I think it’s time Britain stops stealing other country’s profits through using their stolen history. British Museum attracts over 6 million visitors a year and has generated 40.4 million pounds just between April 2020 and March 2021 alone. Some of their biggest attractions are the artifacts they have stolen from other countries.
Many of the items in the museum are stolen from smaller or newer countries that were liberated from England at some point. England has had a long and bloody history, due to its hundreds of years as an empire. Which is how the museum has acquired so many of its pieces. Over the years many of the countries whose history is being displayed for England’s profit requested that the museum return their artifacts.
The British Museum has said it does not plan to return items and emphasizes the importance of keeping the collections together. I think there is a simple solution for that. Give the entire collections back to the countries they belong to.
Now I won’t say that they completely deprive the countries from their history. Over the years the British Museum has lent countries their artifacts for exhibits with the expectations that they will kiss their history goodbye after a limited amount of time and send it back to the people who stole it.
Now as the rest of Europe has been slowly giving artifacts back to the countries they belong to, the museum is tip toeing in the right direction. The museum will give back 72 artifacts back to the Nigerian government, according to NPR.

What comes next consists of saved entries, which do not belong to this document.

First-principles data

TlSe-type In0.5Ga0.5Te, Pb substituting for In (Pb(In)), on 1 of 8 sublattice sites / DFT-HSE06 / substitution energy 0.4 eV
TiCoGe (P31m), Bi substituting for Co (Bi(Co)), on 1 of 9 sublattice sites / DFT-PBEsol / substitution energy 3.3 eV
ordered Sn0.0625Ge0.375Si0.5625 (Pm), Pb substituting for Si (Pb(Si)) (site 1 of 9), on 1 of 18 sublattice sites / SevenNet-0 (machine-learned potential) / substitution energy 1.3 eV
Cr3Si-type Mo3Si, Sn substituting for Si (Sn(Si)), on 1 of 8 sublattice sites / DFT (LDA) (remark: doubtful: it includes the strain energy of another functional's geometry) / substitution energy 1.7 eV
thortveitite-type In2Ge2O7, Pt substituting for In (Pt(In)), on 1 of 6 sublattice sites / DFT-HSE06 / substitution energy 4.6 eV
ordered InP0.4As0.2Sb0.4 (Cm), Se substituting for P (Se(P)), on 1 of 6 sublattice sites / DFT (LDA) (remark: doubtful: it includes the strain energy of another functional's geometry) / substitution energy 0.0 eV
Cu2ZnSiSe2Te2 (C2), As substituting for Te (As(Te)), on 1 of 12 sublattice sites / DFT-HSE06 (remark: doubtful: it includes the strain energy of another functional's geometry) / substitution energy 1.1 eV
Mg2Y (I41/amd), Zr substituting for Y, 1 in 8 / r2SCAN+SOC (remark: doubtful: it includes the strain energy of another functional's geometry) / substitution energy 0.6 eV
GdTaO4 (P2/c), Ru substituting for Ta, 1 in 4 / SOGGA (remark: doubtful: it includes the strain energy of another functional's geometry) / substitution energy 7.7 eV
Sr2AgGa (P2_1/m), Ba substituting for Sr (Ba(Sr)) (next to 4 Ag and 3 Ga), on 1 of 16 sublattice sites / DFT-PBEsol / substitution energy 0.1 eV
1T-PtTe2, Al substituting for Pt (Al(Pt)), on 1 of 9 sublattice sites / r2SCAN-L (remark: doubtful: it includes the strain energy of another functional's geometry) / substitution energy 0.0 eV
CdB2GeO6 (R-3), Be substituting for B (Be(B)), on 1 of 8 sublattice sites / DFT-PBEsol / substitution energy 2.6 eV
TaFePt2 (P4/mmm), Ni substituting for Fe (Ni(Fe)), on 1 of 8 sublattice sites / DFT-PBEsol / substitution energy -0.2 eV
ordered PbSe0.5Te0.5 (P2/m), S substituting for Se (S(Se)) (site 2 of 2), on 1 of 6 sublattice sites / DFT-PBEsol / substitution energy 0.1 eV
chalcopyrite MgGeP2, Pt substituting for Mg (Pt(Mg)), on 1 of 8 sublattice sites / optB88-vdW (remark: doubtful: it includes the strain energy of another functional's geometry) / substitution energy 1.3 eV
WSeS (P-6m2), Sb substituting for S, 1 in 8 / r2SCAN+rVV10 / substitution energy 2.7 eV
Pt3In2 (P6_3/mmc), Ni substituting for Pt (Ni(Pt)), on 1 of 24 sublattice sites / DFT-r2SCAN / substitution energy 0.7 eV
La6Sb5Se (C2/m), Y substituting for La (Y(La)) (site 1 of 2), on 1 of 18 sublattice sites / BEEF-vdW (remark: doubtful: it includes the strain energy of another functional's geometry) / substitution energy 0.4 eV
Pu3Si2 (P4/mbm), Ga substituting for Si (Ga(Si)), on 1 of 12 sublattice sites / DFT-r2SCAN (remark: doubtful: it includes the strain energy of another functional's geometry) / substitution energy 0.3 eV
Sr3ScIn12 (P4/mmm), Cd substituting for In (Cd(In)) (site 3 of 5), on 1 of 24 sublattice sites / DFT-HSE06 (remark: doubtful: it includes the strain energy of another functional's geometry) / substitution energy 0.1 eV
Y2PTe (R3m), Zr substituting for Y (3-fold site), 1 in 14 / DFT (LDA) (remark: doubtful: it includes the strain energy of another functional's geometry) / substitution energy 0.8 eV
Ca2PtGe2 (C2/m), Pb substituting for Ge (4-fold site), 1 in 12 / DFT-HSE06 / substitution energy 0.6 eV
YCu3Ga2 (Cmmm), Zn substituting for Cu (Zn(Cu)) (8-fold site), on 1 of 18 sublattice sites / OFR2 (remark: doubtful: it includes the strain energy of another functional's geometry) / substitution energy -0.1 eV
BiSb3S6 (P21/m), Ge substituting for Sb (site 1 of 3), 1 in 12 / DFT-PBEsol / substitution energy 0.5 eV
Fe2Ni7 (P-31m), Mn substituting for Ni (Mn(Ni)) (next to 6 Fe and 6 Ni), on 1 of 21 sublattice sites / DFT-PBEsol / substitution energy 0.5 eV
La4Pt (I4/m), Ag substituting for Pt (Ag(Pt)), on 1 of 5 sublattice sites / DFT-r2SCAN / substitution energy 1.8 eV
La3CoBi (R-3m), Si substituting for Bi, 1 in 7 / DFT (LDA) (remark: doubtful: it includes the strain energy of another functional's geometry) / substitution energy 1.6 eV
ordered AgGaS0.5Te1.5 (C2), As substituting for Te (As(Te)) (site 1 of 2), on 1 of 12 sublattice sites / optPBE-vdW (remark: doubtful: it includes the strain energy of another functional's geometry) / substitution energy 0.9 eV
Sr2ZnSb2 (Ibam), Ge substituting for Sb (Ge(Sb)), on 1 of 12 sublattice sites / DFT-r2SCAN / substitution energy 1.6 eV
ε-InSe, Au substituting for Se (Au(Se)) (site 1 of 2), on 1 of 16 sublattice sites / optB88-vdW (remark: doubtful: it includes the strain energy of another functional's geometry) / substitution energy 1.9 eV
TlBiSSe (R3m), Pb substituting for Tl (Pb(Tl)), on 1 of 7 sublattice sites / AM05 (remark: doubtful: it includes the strain energy of another functional's geometry) / substitution energy 0.6 eV
Ga5As3Se3 (Pmm2), Sn substituting for Ga (Sn(Ga)) (next to 3 As and 1 Se), on 1 of 30 sublattice sites / SevenNet-0 (machine-learned potential) / substitution energy 0.8 eV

That is a good step in the right direction. However, I wonder if they have or ever will have plans to return the other about 3,000 Benin artifacts to the country.
Among the museum’s other stolen artifacts are the Gwaegal shield from Aboriginal Australians, the Rosetta Stone from Egypt, two Moai head statues from Easter Island, Parthenon marbles from Greece, about 80 different objects from Maqdala, the Amaravati Marbles from India, Ashurbanipal reliefs from Iraq, the Akan drum from Ghana, Birdman from Jamaica, figures from Boinagel, and objects from the Summer Palace in China. There are also more artifacts that the museum isn’t even sure where they belong to.
So, if you thought that was a ridiculous amount of stolen objects, I’d like to remind you there’s more.
As these countries begin to have their own museums and try to create their own museums, they want to be able to tell their history. Apparently, the British Museum thinks they could do a better job.
I think it’s time to give up the last bits of empirical ideas that live in that museum and start giving back what they never should have stolen.